The Snorkel Flow Model Zoo supports models from three major modeling libraries: Scikit-Learn, XGBoost, and HuggingFace. To see the list of models available, see model zoo).

note

The Snorkel Flow Model Zoo is only available from the in-platform notebook server.

If you want to use non-sklearn models, make sure you’ve installed relevant frameworks such as torch, transformers, and xgboost.

The model zoo contains model configurations for several commonly used models, which provide a good starting point for model training. To create a model from a model configurations, first make a deep copy of the default config for that class to avoid modifying the constant. Then, make necessary modifications to the config dictionary, such as specifying the number of classes and the fields to use as input.

If you’re not familiar with the default config, you can simply print it out to see what options are available.

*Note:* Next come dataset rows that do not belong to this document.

Simulation summary

At the DFT-HSE06 level, TlKO [No. 12] (+0.8% axial strain in the [100] direction) shows a longest O bond length in the first coordination shell of 2.757 Å.

At the DFT-HSE06 level, MgGeO3 [Pbca] shows a longest O bond length in the first coordination shell of 1.803 Å.

At the DFT-HSE06 level, SrHfO3 [Cmcm] (+2% uniaxial strain along [100]) shows a longest O bond length in the first coordination shell of 2.077 Å and a ⟨ε<sub>⊥</sub>⟩ of -0.391 %.

According to DFT-HSE06, Ca<sub>3</sub>BaO<sub>4</sub> [No. 65] (at a pressure of 3 GPa) has a longest O bond length in the first coordination shell of 2.590 Å and a relative volume change of -2.823 %.

At the DFT-HSE06 level, Zn<sub>3</sub>MgCdO<sub>5</sub> [No. 1] (+2.4% axial strain in the [010] direction) shows a longest O bond length in the first coordination shell of 2.201 Å and a ⟨ε<sub>⊥</sub>⟩ of -0.853 %.

According to r2SCAN+D3(BJ), C<sub>6</sub>H<sub>11</sub>NO<sub>2</sub> [No. 2] (+1.5% axial strain in the [010] direction) has a longest O bond length in the first coordination shell of 1.267 Å.

According to rVV10, CH4N2O [P21212] (at 0.5 GPa) has a longest O bond length in the first coordination shell of 1.272 Å and a relative volume change of -4.737 %.

According to DFT-PBEsol, Ge<sub>2</sub>N<sub>2</sub>O [No. 44] (+2% isotropic strain within the (100) plane) has a longest O bond length in the first coordination shell of 1.773 Å and a lattice strain perpendicular to the (100) planes of -0.275 %.

At the DFT-HSE06 level, baddeleyite titanium dioxide (+1% axial strain in the [010] direction) shows a longest O bond length in the first coordination shell of 2.236 Å and a ⟨ε<sub>⊥</sub>⟩ of -0.270 %.

According to HSE06+D3, C<sub>11</sub>H<sub>13</sub>ClN<sub>2</sub>O [No. 2] (+1.5% axial strain in the [100] direction) has a longest O bond length in the first coordination shell of 1.004 Å.

According to DFT-HSE06, thoreaulite (SnTa<sub>2</sub>O<sub>6</sub>) (-3% isotropic strain within the (010) plane) has a longest O bond length in the first coordination shell of 2.125 Å and a lattice strain perpendicular to the (010) planes of 2.517 %.

At the DFT-HSE06 level, B-tantalum pentoxide (+0.5% isotropic strain within the (001) plane) shows a longest O bond length in the first coordination shell of 2.139 Å and a lattice strain perpendicular to the (001) planes of -0.390 %.

According to DFT-r2SCAN, post-perovskite ferric oxide [No. 63] (-1.2% isotropic strain within the (010) plane) has a longest O bond length in the first coordination shell of 2.014 Å and a lattice strain perpendicular to the (010) planes of 0.666 %.

At the r2SCAN+D3(BJ) level, AgTe2O5 [C2/c] (-0.8% biaxial strain in the (001) plane) shows a longest O bond length in the first coordination shell of 2.147 Å and a lattice strain perpendicular to the (001) planes of 0.829 %.

According to DFT-r2SCAN, Pt<sub>3</sub>TcO<sub>6</sub> [No. 65] (+3% isotropic strain within the (010) plane) has a longest O bond length in the first coordination shell of 2.579 Å and a lattice strain perpendicular to the (010) planes of -2.438 %.

According to r2SCAN+D3(BJ), RuOCl<sub>2</sub> [No. 71] (at a pressure of 2 GPa) has a longest O bond length in the first coordination shell of 1.817 Å and a relative volume change of -5.466 %.

At the r2SCAN+D3(BJ) level, C4H6N4O3S2 [P-1] (at 2 GPa) shows a longest O bond length in the first coordination shell of 1.436 Å and a relative volume change of -9.254 %.

According to DFT-r2SCAN, In<sub>4</sub>SrBaO<sub>8</sub> [No. 6] (at a pressure of 8 GPa) has a longest O bond length in the first coordination shell of 2.264 Å and a relative volume change of -5.989 %.

According to DFT-r2SCAN, Ge<sub>2</sub>SnSiO<sub>8</sub> [No. 47] (-2% axial strain in the [001] direction) has a longest O bond length in the first coordination shell of 1.970 Å and a ⟨ε<sub>⊥</sub>⟩ of 0.211 %.

According to rVV10, C<sub>4</sub>H<sub>5</sub>NO<sub>4</sub>Se [No. 2] (+1.6% axial strain in the [010] direction) has a longest O bond length in the first coordination shell of 1.635 Å.

At the DFT-PBEsol level, NbSr<sub>4</sub>Sb<sub>3</sub>O<sub>14</sub> [No. 8] (+1% isotropic strain within the (001) plane) shows a longest O bond length in the first coordination shell of 2.117 Å and a lattice strain perpendicular to the (001) planes of -0.639 %.

At the DFT-r2SCAN level, Ba3SrNi4O8 [Imm2] (+0.5% uniaxial strain along [001]) shows a longest O bond length in the first coordination shell of 1.889 Å and a ⟨ε<sub>⊥</sub>⟩ of -0.167 %.

At the DFT-r2SCAN level, CuK<sub>2</sub>C<sub>2</sub>O<sub>6</sub> [No. 43] (at a pressure of 9 GPa) shows a longest O bond length in the first coordination shell of 1.305 Å and a relative volume change of -16.95 %.

At the DFT-r2SCAN level, AlInCu<sub>2</sub>O<sub>4</sub> [No. 10] (+1% isotropic strain within the (100) plane) shows a longest O bond length in the first coordination shell of 2.180 Å and a lattice strain perpendicular to the (100) planes of -1.027 %.

At the DFT-HSE06 level, HfGeN<sub>2</sub>O [No. 9] (-1% isotropic strain within the (001) plane) shows a longest O bond length in the first coordination shell of 1.915 Å and a lattice strain perpendicular to the (001) planes of 0.918 %.

At the r2SCAN+D3(BJ) level, C5FeO5 [C2/c] shows a longest O bond length in the first coordination shell of 1.145 Å.

According to DFT-HSE06, TaNa<sub>2</sub>CsSe<sub>3</sub>O [No. 8] (at a pressure of 3 GPa) has a longest O bond length in the first coordination shell of 1.780 Å and a relative volume change of -13.38 %.

At the DFT-PBEsol level, LaSO [No. 64] shows a longest O bond length in the first coordination shell of 2.401 Å.

According to DFT-HSE06, CoCaS<sub>2</sub>O<sub>8</sub> [No. 12] (-0.5% axial strain in the [100] direction) has a longest O bond length in the first coordination shell of 1.481 Å and a ⟨ε<sub>⊥</sub>⟩ of 0.090 %.

At the DFT-r2SCAN level, Bi<sub>2</sub>TeO<sub>6</sub> [No. 64] (-3% isotropic strain within the (100) plane) shows a longest O bond length in the first coordination shell of 2.308 Å and a lattice strain perpendicular to the (100) planes of 2.092 %.

At the DFT-HSE06 level, NbTaLa<sub>2</sub>O<sub>8</sub> [No. 5] (+0.8% isotropic strain within the (100) plane) shows a longest O bond length in the first coordination shell of 1.925 Å.

At the DFT-HSE06 level, BiScO<sub>4</sub> [No. 65] (+0.5% isotropic strain within the (010) plane) shows a longest O bond length in the first coordination shell of 2.138 Å and a lattice strain perpendicular to the (010) planes of -0.208 %.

# Import SKLearn logistic regression default config
from snorkelflow.models.model_configs import SKLEARN_LOGISTIC_REGRESSION_CONFIG

# Import default model options
from snorkelflow.models.utils import (
MODEL_CONFIG_OPTION_FIELDS,
MODEL_CONFIG_OPTION_N_CLASSES,
)

# Make a copy of the SKLearn logistic regression config
model_config = copy.deepcopy(SKLEARN_LOGISTIC_REGRESSION_CONFIG)

# Modify the model config to specify the fields used and number of classes
model_config.options[MODEL_CONFIG_OPTION_FIELDS] = ["text"]
model_config.options[MODEL_CONFIG_OPTION_N_CLASSES] = N_CLASSES

Use the model registry to instantiate a model from a model config.

# Import model registry
from snorkelflow.models.model_registry import get_model_from_config

model = get_model_from_config(model_config)

Next, load the Pandas DataFrame and Snorkel labels from Snorkel Flow using the appropriate training set. For more details on training data loading from Snorkel Flow, see Python SDK.

import snorkelflow.client as sf
node = sf.get_model_node(APP_NAME)
train_df = sf.get_node_data(
node=node,
split="train",
training_set_uid=1,
training_set_labels=True,
training_set_sampler_config={"strategy": "auto"},
)

Finally, you can train the instantiated model and make predictions on Pandas DataFrames using the train and predict methods in the model.

# To train a model, call `train` with the train dataframe (`df`),
# and training set labels (`Y`).

# Train model
model.train(df=train_df, Y=train_df["training_set_labels"])

# Predict on the valid set
preds, probs = model.predict(df=valid_df)

# Score on the valid set
print("Accuracy Score on Valid Set: ", accuracy_score(y_true=valid_Y["ground_truth"], y_pred=preds))

For details on registering models and predictions with Snorkel Flow, see the [Python SDK reference].